What is presumptive taxation?
Presumptive taxation is a simplified scheme that lets eligible small businesses and professionals declare income at a presumed (fixed) rate of their turnover or gross receipts, rather than computing actual profit from detailed accounts. The government presumes a reasonable profit margin for you.
The two most relevant provisions are:
- Section 44AD - for eligible small businesses.
- Section 44ADA - for eligible professionals (such as doctors, lawyers, architects, engineers, accountants, and certain consultants).
A related provision, Section 44AE, covers those in the business of plying, hiring, or leasing goods carriages, but our focus here is on 44AD and 44ADA, which cover the vast majority of small businesses and freelancers.

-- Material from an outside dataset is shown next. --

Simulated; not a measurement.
{"material": "amorphous Hf₆₂Mg₁₇Zr₁₅Si₆ oxynitride with 11% N", "nominal_atomic_percent": {"Hf": 22.67, "Mg": 6.22, "N": 6.98, "O": 56.45, "Si": 2.19, "Zr": 5.49}, "how_its_cells_were_made": "The learned potential PET-MAD-S 1.6 cooled 6 melts of about 99 atoms (starting temperature 4100 to 4500 K) at 89 to 270 K/ps, with its pressure corrected to DFT's, to 45% of their starting temperature, and then to 300 K in a few ps. VASP, in r²SCAN+rVV10 without spin, then relaxed each glass's atoms and volume at 0 K. Springs kept the hot anions from pairing. So fast a quench leaves more disorder than a real glass has, and the composition may really crystallise or unmix.", "cell": "Number 6 of 6. One cell's values scatter about the glass's.", "atoms_in_the_cell": {"Hf": 23, "Mg": 6, "N": 8, "O": 56, "Si": 2, "Zr": 6}, "structure": {"method": "A learned potential's quench, last relaxed in r²SCAN+rVV10 by our DFT code.", "cubic_cell_side_angstrom": 10.997, "positions_angstrom": {"Hf": [[5.09, 2.14, 9.54], [6.75, 8.49, 4.88], [9.05, 0.18, 5.22], [10.15, 7.29, 0.19], [3.14, 3.11, 7.07], [7.56, 5.5, 5.29], [3.28, 4.22, 0.99], [2.09, 6.48, 6.31], [7.11, 0.26, 2.6], [1.07, 1.78, 9.54], [10.13, 7.74, 6.03], [10.49, 2.7, 6.97], [6.88, 10.13, 8.14], [4.03, 6.49, 8.69], [5.06, 2.67, 3.74], [3.36, 7.35, 0.7], [4.04, 9.72, 3.36], [6.91, 2.23, 6.65], [1.21, 9.96, 0.52], [3.63, 0.98, 1.08], [6.77, 8.78, 0.7], [1.87, 3.44, 4.09], [1.47, 0.34, 6.04]], "Mg": [[1.82, 4.71, 9.55], [0.03, 2.78, 1.11], [8.56, 2.86, 3.54], [4.51, 0.04, 6.0], [4.37, 6.05, 3.53], [6.39, 3.58, 1.18]], "N": [[0.28, 3.64, 8.58], [3.26, 7.82, 7.31], [0.17, 6.1, 6.78], [2.91, 5.09, 7.64], [0.01, 0.96, 7.72], [1.29, 2.6, 5.82], [9.06, 0.94, 3.1], [3.5, 5.62, 10.52]], "O": [[9.83, 9.72, 6.36], [5.15, 2.92, 7.59], [0.15, 10.57, 2.02], [3.07, 0.85, 7.15], [10.36, 6.48, 2.13], [5.68, 1.38, 5.21], [10.63, 9.08, 10.46], [0.54, 2.14, 2.92], [3.33, 7.86, 3.09], [4.91, 0.69, 2.71], [2.73, 5.76, 2.05], [6.03, 9.33, 2.64], [8.86, 4.83, 3.92], [3.15, 2.65, 2.63], [8.42, 7.93, 1.03], [5.91, 6.07, 8.41], [7.27, 10.8, 0.74], [2.9, 10.83, 4.62], [1.54, 3.63, 0.24], [8.81, 6.25, 9.93], [5.03, 9.39, 5.09], [6.85, 2.38, 2.66], [1.74, 1.06, 0.47], [3.13, 10.0, 1.44], [2.59, 5.62, 4.54], [2.96, 2.64, 9.14], [0.44, 6.19, 9.98], [10.26, 1.79, 10.58], [8.54, 2.76, 8.02], [4.62, 2.77, 0.46], [5.11, 4.45, 2.51], [4.39, 0.46, 10.32], [8.37, 5.66, 7.11], [9.54, 3.88, 1.75], [1.4, 10.6, 9.5], [7.12, 8.46, 6.9], [6.83, 8.67, 9.62], [0.06, 0.18, 4.56], [6.64, 3.74, 5.2], [0.45, 4.84, 3.48], [5.29, 7.46, 0.9], [4.94, 10.15, 7.77], [1.29, 9.63, 7.15], [6.95, 2.82, 10.48], [6.58, 1.1, 8.66], [8.57, 7.32, 4.88], [8.91, 2.26, 5.52], [7.84, 10.01, 4.17], [3.72, 3.36, 5.1], [1.29, 7.96, 1.22], [0.78, 7.77, 4.79], [6.02, 6.59, 4.59], [9.69, 7.92, 8.1], [8.74, 10.72, 9.01], [3.28, 8.35, 9.95], [7.52, 0.26, 6.55]], "Si": [[10.72, 0.73, 3.05], [9.99, 5.03, 2.76]], "Zr": [[8.42, 1.67, 9.7], [10.56, 9.9, 8.45], [1.34, 6.88, 3.11], [10.28, 5.52, 8.49], [3.08, 9.57, 8.32], [7.58, 7.06, 8.51]]}}, "density": {"method": "The volume that VASP's r²SCAN+rVV10 gave after the learned potential's quench.", "known_error": "It was 4% from the measured density (root mean square) in 45 oxide glasses and dense films.", "g_per_cm3": 7.32}, "thermal_conductivity": {"method": "Calculated by the harmonic theory of Allen and Feldman, in r²SCAN+rVV10 without spin, by our plane-wave PAW DFT code. That relaxed the cell's atoms again at its volume, to 0.003 eV/Å, and found its force constants by perturbation theory, at 500 eV and Γ. They were interpolated to 4×4×4 wavevectors, with the long-ranged forces of the Born charges. A mode's diffusivity sums its couplings to the others by the heat flux, and we gave that sum's delta function a Gaussian's standard deviation of 1.2 meV, which is four spacings of the lower half of the modes. The modes have Bose–Einstein statistics, and the structure is frozen at every temperature. Anharmonicity, the long free paths of sound waves, any electrons' heat and a film's interfaces are left out.", "known_error": "It usually reads low, and it failed its check on films. For about 55 bulk oxide glasses at room temperature, it gave a median 0.8 of the measured value, and 0.65 to 1.1 for eight in ten. About a quarter of those were measured as diffusivities, which we multiplied by our own heat capacities. For 19 oxide and nitride films the median was 0.8 too, but that range was 0.5 to 1.6, and it predicted the changes between one laboratory's films no better than assuming none. In–Zn and In–Ga–Zn oxides read 0.45 to 0.75, and no oxide of Hf or Zr could be checked. Other temperatures are nearly unchecked, and the cold values can be much lower still, as Si₃N₄'s was at 100 K.", "at_300_k_w_per_m_k": 0.728, "along_x_y_and_z_at_300_k_w_per_m_k": [0.731, 0.701, 0.753], "by_temperature_w_per_m_k": {"100 K": 0.356, "150 K": 0.494, "200 K": 0.598, "250 K": 0.674, "300 K": 0.728, "400 K": 0.797, "500 K": 0.836, "600 K": 0.859}}, "dielectric_response": {"method": "Perturbation theory in r²SCAN+rVV10 by our DFT code, on a shifted 2×2×2 mesh, with the ions' part from the harmonic modes at Γ. One soft mode can dominate that part in a cell.", "known_error": "These weren't themselves checked against measurements. In 356 oxide cells both constants were a median 2% above those of a method in VASP, whose static constant erred by about 25% against measured oxides. That one was 1.6 to 1.8 times too high for five of nine films with much La or Zr, and only 0.4 to 0.6 of the four highest measured constants, those of Nb₂O₅, SrTa₂O₆, LaLuO₃ and a bismuth borate.", "electronic_dielectric_constant": 4.23, "static_dielectric_constant": 16.7, "mean_born_charges_e": {"Hf": 4.74, "Mg": 2.1, "N": -2.92, "O": -2.41, "Si": 3.49, "Zr": 4.92}}, "notes_on_the_results": {"remarks": ["1 of the 6 melts showed Bragg peaks at first, and ended amorphous only when cooled again, faster."]}, "run_times": ["r²SCAN+rVV10 relaxation, perturbation theory with a field and Allen–Feldman sums in our DFT code (101 atoms): 809 s on 16 vCPUs (AMD EPYC)."]}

Section 44AD: presumptive taxation for small businesses
Section 44AD is designed for resident individuals, Hindu Undivided Families (HUFs), and partnership firms (excluding LLPs) carrying on an eligible business.

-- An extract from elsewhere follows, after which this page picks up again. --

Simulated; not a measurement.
{"formula": "C14H9N3O3", "space_group": "P2_1", "property": "orbital make-up of the electronic states", "method": {"name": "r²SCAN+rVV10, with Löwdin's projections of the states", "program": "our DFT code", "known_error": "In our tests on 61 crystals, our DFT code and VASP agreed within 0.05 eV on a centre and 1 point on a share nine times in ten, but another choice of orbitals often changes a share by 10 to 60% of itself, and typically moves a centre by 0.1 eV, or by 0.3 for an early metal's d and 0.7 for a metal's p."}, "notes": ["Our DFT code projects the states on free atoms' orbitals, made orthogonal by Löwdin's method, and our own script averages over energy, so counts and shares are approximate.", "A shell's centre is the mean energy of the middle 80% of its filled states, over all its element's atoms, and its marks are the means around their 10% and 90% points. Its count includes its share of the bonds, so a formally empty shell has one too.", "What a shell has below the lowest energy that is counted, as in the 2s bands of N, O and F, is left out, so its count can be short.", "Energies are from the valence-band top, and states are counted down to −12 eV. A shell may have gaps between its marks, so its centre is a mean and needn't be a level. Weight in a distant band can pull a mark far out, and the centre too.", "The shares of the highest filled and the lowest empty state are means over any states that are degenerate with them. Those within 0.3 eV can differ, since a flatter band nearby can outweigh that state.", "The rest of the states lies in shells that aren't named, such as most elements' outer s, or in no orbital, as between the atoms.", "The remaining notes are on the crystal's structure and ground state.", "In a crystal of molecules, the gap in r²SCAN+rVV10 was typically 35 to 45% narrower than by G₀W₀ in our tests."], "structure": {"cell": {"a": 5.874, "b": 5.417, "c": 17.93, "beta": 93.38}, "sites": [["C", "2a", 0.0288, -0.0058, 0.4116], ["C", "2a", 0.0514, 0.1642, 0.3555], ["C", "2a", 0.0729, 0.9872, 0.1712], ["C", "2a", 0.0778, 0.1114, 0.8857], ["C", "2a", 0.0884, 0.302, 0.8341], ["C", "2a", 0.1028, 0.6038, 0.0676], ["C", "2a", 0.1209, 0.8404, 0.6602], ["C", "2a", 0.1624, 0.5, 0.5445], ["C", "2a", 0.2529, 0.9698, 0.1247], ["C", "2a", 0.2701, 0.1534, 0.7303], ["C", "2a", 0.2726, 0.782, 0.0729], ["C", "2a", 0.3144, 0.8463, 0.6159], ["C", "2a", 0.3309, 0.6738, 0.5577], ["C", "2a", 0.4628, 0.1657, 0.6858], ["H", "2a", 0.0592, 0.1405, 0.2093], ["H", "2a", 0.1125, 0.4564, 0.027], ["H", "2a", 0.1597, 0.8556, 0.4227], ["H", "2a", 0.2011, 0.1695, 0.3231], ["H", "2a", 0.1747, 0.3685, 0.4994], ["H", "2a", 0.2086, 0.9703, 0.8885], ["H", "2a", 0.4165, 0.7763, 0.0382], ["H", "2a", 0.4034, 0.7999, 0.3009], ["H", "2a", 0.4773, 0.6816, 0.5236], ["O", "2a", 0.27, 0.3164, 0.7881], ["O", "2a", 0.4325, 0.2982, 0.1849], ["O", "2a", 0.4258, 0.6581, 0.9155], ["N", "2a", 0.1022, 1.0006, 0.7181], ["N", "2a", 0.4314, 0.1552, 0.1321], ["N", "2a", 0.4836, 0.0163, 0.6297]], "relaxed_in": "r²SCAN+rVV10", "starting_structure": "a measured one from the Crystallography Open Database"}, "values": {"filled_shells": {"C 2p": {"electrons_per_atom": 2.7, "centre_eV": -4.8, "lower_mark_eV": -9.5, "upper_mark_eV": -0.7}, "H 1s": {"electrons_per_atom": 0.7, "centre_eV": -5.64, "lower_mark_eV": -9.6, "upper_mark_eV": -3.1}, "O 2p": {"electrons_per_atom": 4.3, "centre_eV": -4.13, "lower_mark_eV": -8.8, "upper_mark_eV": -1.4}, "N 2p": {"electrons_per_atom": 3.0, "centre_eV": -4.5, "lower_mark_eV": -9.2, "upper_mark_eV": -0.4}}, "shares_within_0.3_eV_of_the_valence_band_top_percent": {"C 2p": 59, "N 2p": 26, "O 2p": 8, "H 1s": 2, "the rest": 6}, "shares_within_0.3_eV_of_the_conduction_band_bottom_percent": {"O 2p": 42, "C 2p": 29, "N 2p": 26, "the rest": 3}, "shares_of_the_highest_filled_state_percent": {"C 2p": 73, "O 2p": 15, "N 2p": 9, "the rest": 2}, "shares_of_the_lowest_empty_state_percent": {"O 2p": 40, "C 2p": 32, "N 2p": 25, "the rest": 3}}, "ground_state": {"method": "r²SCAN+rVV10", "program": "our DFT code", "energy_above_hull_meV_per_atom": 372, "magnetic_order": "none"}, "run_times": {"this_property": ["Our DFT code, r²SCAN+rVV10 single point with density of states (58 atoms, 75 k-points, 400-point k-mesh for the density of states): 4.7 min on 16 vCPUs (Intel Xeon)."]}}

The core rule. Under 44AD, your presumed income is:
- 8% of turnover for cash receipts, or
- 6% of turnover for receipts through banking channels (digital payments, bank transfers, cheques, etc.).
The lower 6% rate is a deliberate incentive to push small businesses toward digital and banking transactions. If a customer pays you by UPI or bank transfer, only 6% of that amount is treated as your taxable income under the scheme; if they pay cash, 8% applies.
Turnover limit. The scheme is available to eligible businesses whose total turnover or gross receipts stay within the prescribed limit for 44AD. This basic limit has historically been Rs 2 crore, with a higher limit available where cash receipts are kept within a small proportion of total turnover. Because these thresholds have been revised over recent budgets, confirm the current turnover limit applicable for the relevant financial year before you rely on it.
Who cannot use 44AD. Section 44AD is not available to:
- Persons carrying on a profession covered under Section 44ADA
- Businesses of plying, hiring, or leasing goods carriages (covered by 44AE)
- Agency businesses and those earning commission or brokerage
- LLPs and non-resident taxpayers
Section 44ADA: presumptive taxation for professionals
Section 44ADA extends a similar simplification to professionals - the freelancers and independent practitioners who make up a large share of India's services economy.
The core rule. Under 44ADA, you declare 50% of your gross receipts as your taxable income. The remaining 50% is presumed to cover all your expenses. So a freelance consultant with Rs 20 lakh of receipts would declare Rs 10 lakh as income and pay tax on that at the applicable slab rates.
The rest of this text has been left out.